Mark has long been fascinated with the history of this mostly forgotten road both in stories and in photography and he has spent perhaps equal time in the archives studying maps and surveys as he has spent taking photos. The surveys and maps he has studied have led him to many places where the road is still operational, whether newly paved or still dirt, and to the more remote stretches that appear as deep cuts and channels, now covered with trees,vines and mosses. What is left along the places he has found are crumbled sites of forts, and the many graveyards with ancient markers, wonderful white simple churches, stagecoach sites, tavern sites and homes, all of them, silent markers of a generation who so desperately wanted or needed a change in the life that they went into a hostile wilderness to try to find a new life.
We began our trek heading towards the eastern beginning of the road, on the Chattahoochee river south of Phoenix City. Our destination was Ft Mitchell, which we had heard had recently been reconstructed and supposedly a museum built, and carriage collection was to be seen. Our first two hours or so of 4 lane Hwy 80 was nauseating display of just how much junk can litter a beautiful geography. The lovely rolling hills were covered with dead car piles, appliances, squatty little houses that no one had lived in for ages, its ugliness defying imagination. We rode along taking it all in with a stunned and amazed sad silence, not helping my mood yet at all.
We found the fort and spent some time wondering around the cute little museum.
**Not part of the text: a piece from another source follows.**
Simulation summary

1. Ta2Co (I4/mcm): PBE a 6.132 Å, lattice parameter c 4.981 Å, calculated density 14.93 g/cc, mean nearest-neighbour distance 2.575 Å, shortest interatomic distance 2.491 Å; vs measured: a = 6.116, c = 4.969 Å (diffraction)
2. WGeSi (P4/nmm): PBEsol a 3.252 Å, lattice parameter c 8.029 Å
3. tetragonal Bi2Pd, (001) biaxial strain, ε∥ = -1.2%: PBE+D3(BJ) a 3.334 Å, lattice parameter c 12.87 Å; vs measured: unstrained Bi2Pd (tetragonal beta phase, I4/mmm): a = 3.369, c = 12.98 Å (single crystal, X-ray diffraction)
4. stannite copper cadmium germanium selenide: r2SCAN a 5.777 Å, lattice parameter c 11.08 Å; vs measured: a = 5.747 Å (α, stannite type)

The carriage house and collection of vehicles was a nice thing to see, with a very well kept variety of buggies, carts, wagons, and even a hearse. I briefly sat in the stage coach and realized very quickly that if that had been my transportation mode back in the day that I would have been the passenger throwing up on the others, part claustrophobia and part sea sickness. The reconstructed fort was well built and solid, and things were set up as tho the travelers were just out for a few minutes, sort of still inhabited by the ghosts.
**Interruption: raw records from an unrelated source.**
DFT results

At the mBEEF level, Mo2Ag2Cu in I4mm shows an electronic density of states near the Fermi level (within about 0.2 eV) of 0.662 states/eV per atom.

According to r2SCAN+SOC, YMgLa2 in Fm-3m (on the lattice of CaMgLa2) has an electronic density of states near the Fermi level (within about 0.2 eV) of 1.240 states/eV per atom and an average electron speed at the Fermi level of 3.115 10⁵ m/s.

At the SCAN level, Y2SbTe in R-3m shows an electronic density of states near the Fermi level (within about 0.2 eV) of 0.388 states/eV per atom and an average electron speed at the Fermi level of 6.785 10⁵ m/s.

At the DFT-PBEsol level, CuNiO2 in C2/m (+0.5% (001) biaxial strain) shows an electronic density of states near the Fermi level (within about 0.2 eV) of 0.307 states/eV per atom, an average electron speed at the Fermi level of 2.458 10⁵ m/s, a spin polarization near the Fermi level of 83.11 %, a largest single-site spin moment (m_max) of 1.106 Bohr magnetons, an E_strained − E_unstrained of 0.320 meV atom⁻¹ and a direction-averaged in-plane stress σ_ip (positive for tension) of 1.129 GPa.

According to r2SCAN+D3(BJ)+SOC, Y4AuZn in P4/mmm has an electronic density of states near the Fermi level (within about 0.2 eV) of 1.320 states/eV per atom.

According to SCAN+rVV10, SrPdCd4 in P-6m2 (with the lattice vectors of SrPdAg4) has an electronic density of states near the Fermi level (within about 0.2 eV) of 0.489 states/eV per atom.

According to HSE06+D3(BJ), 1T-VTe2 in P-3m1 (-3% biaxial strain in the (0001) plane) has an electronic density of states near the Fermi level (within about 0.2 eV) of 0.361 states/eV per atom, a spin polarization near the Fermi level of 44.26 %, a largest single-site spin moment (m_max) of 1.839 Bohr magnetons, an E_strained − E_unstrained of 12.12 meV atom⁻¹ and a direction-averaged in-plane stress σ_ip (positive for tension) of -2.914 GPa.

According to DFT-PBEsol, BaCaAlAu2 in I-4m2 has an electronic density of states near the Fermi level (within about 0.2 eV) of 0.671 states/eV per atom, a G_VRH of 13.40 GPa, a VRH Young's modulus of 37.11 GPa, a C11 of 65.29 GPa, a C12 of 54.66 GPa and a C13 of 42.71 GPa.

All this history, this walking around in a ghost world, made me give thought to whether I would have had the guts to have lived in this place and traveled as these people did. What were their days like, and worse, their nights? It was an existence so drastically different from my own, and yet their basic wants and needs were no different from any of mine. Its good to ponder someone else's shoe fit when your own are seeming a bit uncomfortable.
We moved on onto the dirt remnants of the actual road and following the maps with overlain lines, made our way west. Long stretches of tall pines and quiet one lane roads with little sight of human intervention was such a nice peaceful change from the trashy chaos of the Hwy 80. We saw deer and hawks, stopped to photo the charming churches and the quiet, vacant houses. We chased a setting sun as it threw long dancing shadows and lit the tall grasses with a rich warm gold against an almost deep purple sky.
Once the sun had dropped from sight we got back on the modern roads and headed for home. My head was in a much better place from the change in perspective for the day. Mark was right, once again.